## EXERCISE AIM
According to the View refactor thread below, on which operating system is legacy view enabled by default?

## EXCERPT TO READ
-.-.-
View Refactor: Introduce new View implementation
This introduces the new View implementation derived from BasicView.
The new View implementation can be disabled via -DKokkos_ENABLE_IMPL_VIEW_LEGACY=ON. This option is also set to on if -DKokkos_ENABLE_IMLP_MDSPAN=OFF is set.
Restrictions:
- New View implementation does not support old specialization mechanism used by Sacado for example
- ViewHooks are not supported
- CUDA ldg loads are not yet supported (needs special accessor) - may impact performance is not a breaking change
- On Windows legacy view is enabled by default
Known Changed behavior:
-
use_count()is always 0 for unmanaged (runtime or compile-time) Views.
Open questions:
- should
to_mdspan()return unmanaged mdspan or pass on the reference counted accessor? - convertibility of managed to unmanaged View/mdspan
There's a typo in the description, IMLP rather than IMPL. Hopefully that's not repeated in the code anywhere
Some builds are failing because we need to update the hash of desul, we require the changes that were merged into desul in https://github.com/desul/desul/pull/129
Retest this please
Retest this please!
Retest this please!
Retest this please!
-.-.-
## DATA BLOCK

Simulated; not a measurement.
{"formula": "Li2RaP2", "space_group": "I4/mmm", "property": "orbital make-up of the electronic states", "method": {"name": "r²SCAN, with Löwdin's projections of the states", "program": "our DFT code", "known_error": "In our tests on 61 crystals, our DFT code and VASP agreed within 0.05 eV on a centre and 1 point on a share nine times in ten, but another choice of orbitals often changes a share by 10 to 60% of itself, and typically moves a centre by 0.1 eV, or by 0.3 for an early metal's d and 0.7 for a metal's p."}, "notes": ["Our DFT code projects the states on free atoms' orbitals, made orthogonal by Löwdin's method, and our own script averages over energy, so counts and shares are approximate.", "A shell's centre is the mean energy of the middle 80% of its filled states, over all its element's atoms, and its marks are the means around their 10% and 90% points. Its count includes its share of the bonds, so a formally empty shell has one too.", "Energies are from the valence-band top, and states are counted down to −17 eV. A shell may have gaps between its marks, so its centre is a mean and needn't be a level. Weight in a distant band can pull a mark far out, and the centre too.", "The shares of the highest filled and the lowest empty state are means over any states that are degenerate with them. Those within 0.3 eV can differ, since a flatter band nearby can outweigh that state.", "The rest of the states lies in shells that aren't named, such as most elements' outer s, or in no orbital, as between the atoms. Most metals' empty p shells aren't projected on, so their neighbours' counts and shares take in part of that weight.", "The empty d shell of Ra is projected on for the shares, and not for the counts.", "The d shell of Ra is wide enough to take in part of the neighbours' states, so its weight in the filled states can be too high.", "The values leave out spin–orbit coupling.", "The remaining notes are on the crystal's structure and ground state.", "Nearly all the compounds of Ra from which the hull is built are copies of like elements' compounds, so a missing competing phase is likelier than usual."], "structure": {"cell": {"a": 4.564, "c": 10.05}, "sites": [["Li", "4d", 0, 0.5, 0.25], ["Ra", "2a", 0, 0, 0], ["P", "4e", 0, 0, 0.3853]], "relaxed_in": "r²SCAN", "starting_structure": "a guess, made by putting other elements into another crystal's structure, with its cell estimated from like compounds, by learned potentials and a fit to DFT's volumes"}, "values": {"filled_shells": {"P 3p": {"electrons_per_atom": 4.5, "centre_eV": -2.5, "lower_mark_eV": -5.4, "upper_mark_eV": -0.8}}, "shares_within_0.3_eV_of_the_valence_band_top_percent": {"P 3p": 87, "Ra 6d": 8, "the rest": 6}, "shares_within_0.3_eV_of_the_conduction_band_bottom_percent": {"Ra 6d": 67, "P 3p": 13, "the rest": 20}, "shares_of_the_highest_filled_state_percent": {"P 3p": 86, "Ra 6d": 13, "the rest": 1}, "shares_of_the_lowest_empty_state_percent": {"Ra 6d": 95, "the rest": 5}}, "ground_state": {"method": "r²SCAN", "program": "our DFT code", "energy_above_hull_meV_per_atom": 0, "magnetic_order": "none"}, "notes_on_the_results": {"notes": ["The remaining notes are on the crystal's structure and ground state.", "At its size, the gap in r²SCAN is typically 20 to 40% too narrow, by our tests, and can be under half the real one."]}, "run_times": {"this_property": ["Our DFT code, r²SCAN single point with density of states, 2 runs (5 atoms, 7×7×7 k-mesh, 13×13×13 k-mesh for the density of states): 22 to 28 s each on 4 vCPUs (Intel Xeon).", "Of these, the runs added for the analysis of the shells (methods run: r²SCAN) used 88 vCPU-seconds.", "Of these, the runs added for the analysis of the band edges (methods run: r²SCAN) used 1.9 vCPU-minutes.", "A calculation may also rest on runs that weren't added for it."]}}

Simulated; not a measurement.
{"formula": "ScZrNi2Sb2", "space_group": "I-42d", "property": "orbital make-up of the electronic states", "method": {"name": "r²SCAN, with Löwdin's projections of the states", "program": "our DFT code", "known_error": "In our tests on 61 crystals, our DFT code and VASP agreed within 0.05 eV on a centre and 1 point on a share nine times in ten, but another choice of orbitals often changes a share by 10 to 60% of itself, and typically moves a centre by 0.1 eV, or by 0.3 for an early metal's d and 0.7 for a metal's p."}, "notes": ["Our DFT code projects the states on free atoms' orbitals, made orthogonal by Löwdin's method, and our own script averages over energy, so counts and shares are approximate.", "A shell's centre is the mean energy of the middle 80% of its filled states, over all its element's atoms, and its marks are the means around their 10% and 90% points. Its count includes its share of the bonds, so a formally empty shell has one too.", "Energies are from the Fermi level, and states are counted down to −12 eV, or −17 for Sc 3d, Zr 4d, Sb 5s and Sb 5p. A shell may have gaps between its marks, so its centre is a mean and needn't be a level. Weight in a distant band can pull a mark far out, and the centre too.", "Densities of states are of both spins, and are converged to about 5%, except beside narrow peaks and in dips. Those at the Fermi level are averaged over about 0.1 eV, so beside a steep edge they take in its tail.", "The rest of the states lies in shells that aren't named, such as most elements' outer s, or in no orbital, as between the atoms. Most metals' empty p shells aren't projected on, so their neighbours' counts and shares take in part of that weight.", "The d shell of Sc is wide enough to take in part of the neighbours' states, so its weight in the filled states and at the Fermi level can be too high.", "These states are calculated without spin–orbit coupling, which would split Sb 5p."], "values": {"filled_shells": {"Sc 3d": {"electrons_per_atom": 2.0, "centre_eV": -3.08, "lower_mark_eV": -6.9, "upper_mark_eV": -1.0}, "Zr 4d": {"electrons_per_atom": 3.2, "centre_eV": -3.38, "lower_mark_eV": -7.1, "upper_mark_eV": -1.2}, "Ni 3d": {"electrons_per_atom": 8.9, "centre_eV": -3.01, "lower_mark_eV": -4.4, "upper_mark_eV": -2.1}, "Sb 5s": {"electrons_per_atom": 1.5, "centre_eV": -11.11, "lower_mark_eV": -11.8, "upper_mark_eV": -8.7}, "Sb 5p": {"electrons_per_atom": 3.8, "centre_eV": -4.5, "lower_mark_eV": -6.3, "upper_mark_eV": -2.1}}, "states_at_the_fermi_level_per_eV_per_atom": 0.4, "mean_states_per_eV_per_atom_in_ranges_from_the_fermi_level": {"−1.5 to 0 eV": 0.12, "−0.3 to 0 eV": 0.34, "0 to 0.3 eV": 0.47, "0 to 1.5 eV": 0.93}, "shares_at_the_fermi_level_percent": {"Zr 4d": 31, "Ni 3d": 29, "Sc 3d": 20, "Sb 5p": 13, "Sb 5s": 1, "the rest": 6}, "states_at_the_fermi_level_per_eV_per_atom_of_its_element": {"Sc 3d": 0.49, "Zr 4d": 0.74, "Ni 3d": 0.35, "Sb 5s": 0.009, "Sb 5p": 0.16}}, "structure": {"cell": {"a": 6.094, "c": 12.187}, "sites": [["Sc", "4a", 0, 0, 0], ["Zr", "4b", 0, 0, 0.5], ["Ni", "8d", 0.2551, 0.25, 0.125], ["Sb", "8c", 0, 0, 0.2475]], "relaxed_in": "r²SCAN", "starting_structure": "a guess, made by putting other elements into another crystal's structure, and relaxing or resizing it with learned potentials"}, "ground_state": {"method": "r²SCAN", "program": "our DFT code", "energy_above_hull_meV_per_atom": 4, "magnetic_order": "none"}, "notes_on_the_results": {"notes": ["Within 1.5 eV of the Fermi level the density of states, per eV and atom and averaged over about 0.1 eV, is highest (1.62) at +1.20 eV. Unaveraged, it is under 0.002, as in a gap or a very light band, from about −1.28 to −0.68 eV."]}, "run_times": {"this_property": ["Our DFT code, r²SCAN single point with density of states (12 atoms, 7×7×7 k-mesh, 12×12×12 k-mesh for the density of states): 51 s on 16 vCPUs (AMD EPYC)."]}}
-.-.-
## EXERCISE OUTPUT
Windows